On this day, we remember the 8,500 Australians and 2,700 New Zealanders who gave their lives during the Gallipoli campaign, which began 98 years ago today. But we also remember all Australians and New Zealanders who have fallen in war since our two nations entered the field of combat, more than a century ago in South Africa. We remember the dead of the First and Second World Wars, of Korea, Malaya and Vietnam, and most recently of Afghanistan, where 39 young Australians have fallen.
Like most Australians I find ANZAC Day a very emotional day. For me, however, to find myself in Berlin on ANZAC Day is particularly poignant. Both my grandfathers served in the First World War. My maternal grandfather, John Peek, served in the 3rd Light Horse and was commissioned in the field. My paternal grandfather, Bruno Danziger, served in the German Army, and won the Iron Cross. Both served on the western front, both were officers, and both survived – otherwise I would not be here.

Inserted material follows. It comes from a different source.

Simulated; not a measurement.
{"formula": "Ta2Cr3Ge", "space_group": "P6_3/mmc", "property": "orbital make-up of the electronic states", "method": {"name": "r²SCAN, with Löwdin's projections of the states", "program": "our DFT code", "known_error": "In our tests on 61 crystals, our DFT code and VASP agreed within 0.05 eV on a centre and 1 point on a share nine times in ten, but another choice of orbitals often changes a share by 10 to 60% of itself, and typically moves a centre by 0.1 eV, or by 0.3 for an early metal's d and 0.7 for a metal's p."}, "notes": ["Our DFT code projects the states on free atoms' orbitals, made orthogonal by Löwdin's method, and our own script averages over energy, so counts and shares are approximate.", "A shell's centre is the mean energy of the middle 80% of its filled states, over all its element's atoms, and its marks are the means around their 10% and 90% points. Its count includes its share of the bonds, so a formally empty shell has one too.", "Energies are from the Fermi level, and states are counted down to −17 eV. A shell may have gaps between its marks, so its centre is a mean and needn't be a level. Weight in a distant band can pull a mark far out, and the centre too.", "Densities of states are of both spins, and are converged to about 5%, except beside narrow peaks and in dips. Those at the Fermi level are averaged over about 0.1 eV, so beside a steep edge they take in its tail.", "The rest of the states lies in shells that aren't named, such as most elements' outer s, or in no orbital, as between the atoms. Most metals' empty p shells aren't projected on, so their neighbours' counts and shares take in part of that weight.", "These states are calculated without spin–orbit coupling, which would split Ta 5d.", "The remaining notes are on the crystal's structure and ground state.", "r²SCAN puts the magnetic metals Cr, Fe and Co too low in energy beside many of their compounds, so one that has been made can seem unstable, most of all where that element is among its competing phases."], "structure": {"cell": {"a": 4.862, "c": 8.145}, "sites": [["Ta", "4f", "1/3", "2/3", 0.0667], ["Cr", "6h", 0.8251, 0.6502, 0.25], ["Ge", "2a", 0, 0, 0]], "relaxed_in": "r²SCAN", "starting_structure": "a calculated one from the Open Quantum Materials Database"}, "values": {"filled_shells": {"Ta 5d": {"electrons_per_atom": 4.0, "centre_eV": -2.38, "lower_mark_eV": -5.0, "upper_mark_eV": -0.7}, "Cr 3d": {"electrons_per_atom": 5.2, "centre_eV": -2.1, "lower_mark_eV": -4.2, "upper_mark_eV": -0.8}, "Ge 4s": {"electrons_per_atom": 1.2, "centre_eV": -10.07, "lower_mark_eV": -10.9, "upper_mark_eV": -4.8}, "Ge 4p": {"electrons_per_atom": 3.0, "centre_eV": -4.27, "lower_mark_eV": -6.3, "upper_mark_eV": -1.5}}, "states_at_the_fermi_level_per_eV_per_atom": 0.31, "mean_states_per_eV_per_atom_in_ranges_from_the_fermi_level": {"−1.5 to 0 eV": 0.91, "−0.3 to 0 eV": 0.34, "0 to 0.3 eV": 0.43, "0 to 1.5 eV": 1.12}, "shares_at_the_fermi_level_percent": {"Cr 3d": 56, "Ta 5d": 33, "Ge 4p": 4, "the rest": 7}, "states_at_the_fermi_level_per_eV_per_atom_of_its_element": {"Ta 5d": 0.3, "Cr 3d": 0.35, "Ge 4s": 0.005, "Ge 4p": 0.078}}, "ground_state": {"method": "r²SCAN", "program": "our DFT code", "energy_above_hull_meV_per_atom": 34, "magnetic_order": "none"}, "notes_on_the_results": {"notes": ["Within 1.5 eV of the Fermi level the density of states, per eV and atom and averaged over about 0.1 eV, is highest (1.95) at +1.05 eV. Within 1.5 eV of the Fermi level it is lowest (0.28) at −0.05 eV."]}, "run_times": {"this_property": ["Our DFT code, r²SCAN single point with density of states (12 atoms, 405 k-points, 2,048-point k-mesh for the density of states): 15 s on 16 vCPUs (AMD EPYC)."]}}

But my two grandfathers met very different fates. John returned to Australia and was honoured as we honour all our veterans. Bruno and his wife Margarethe were deported from this city, from just down the road here at Grunwald Station, to Auschwitz, where they were murdered. That was how Nazi Germany treated decorated war veterans who happened to be Jews. Their son, my father, escaped Germany and fled to Australia, which is why I am an Australian and not a German.
That was the old Germany, the Germany that died in the burning ruins of Berlin in 1945. Today we stand in the capital of the new Germany, a democratic, prosperous, united Germany, in which people of all faiths and none live peacefully together and enjoy the blessings of peace and democracy. Those blessings can be summed up in the first three words of the German national anthem: Einigkeit und Recht und Freiheit – unity, justice and freedom.
Those who lie in this cemetery are among the millions who sacrificed their lives in two world wars so that all the peoples of Europe, including the German people, should enjoy those blessings. Many more lie in the Australian and New Zealand cemeteries on the Gallipoli peninsula, where they are honoured by our Turkish friends, and in France and Belgium, and in many other places. Today we honour them all, including Indigenous Australians, who have served in all Australia’s wars.
I also want to take this opportunity to honour the new Germany’s armed forces, the Bundeswehr, and the 53 German soldiers who have lost their lives in Afghanistan. This is the first time that German and Australian soldiers have served together as allies, and I believe their joint sacrifices will be vindicated by history.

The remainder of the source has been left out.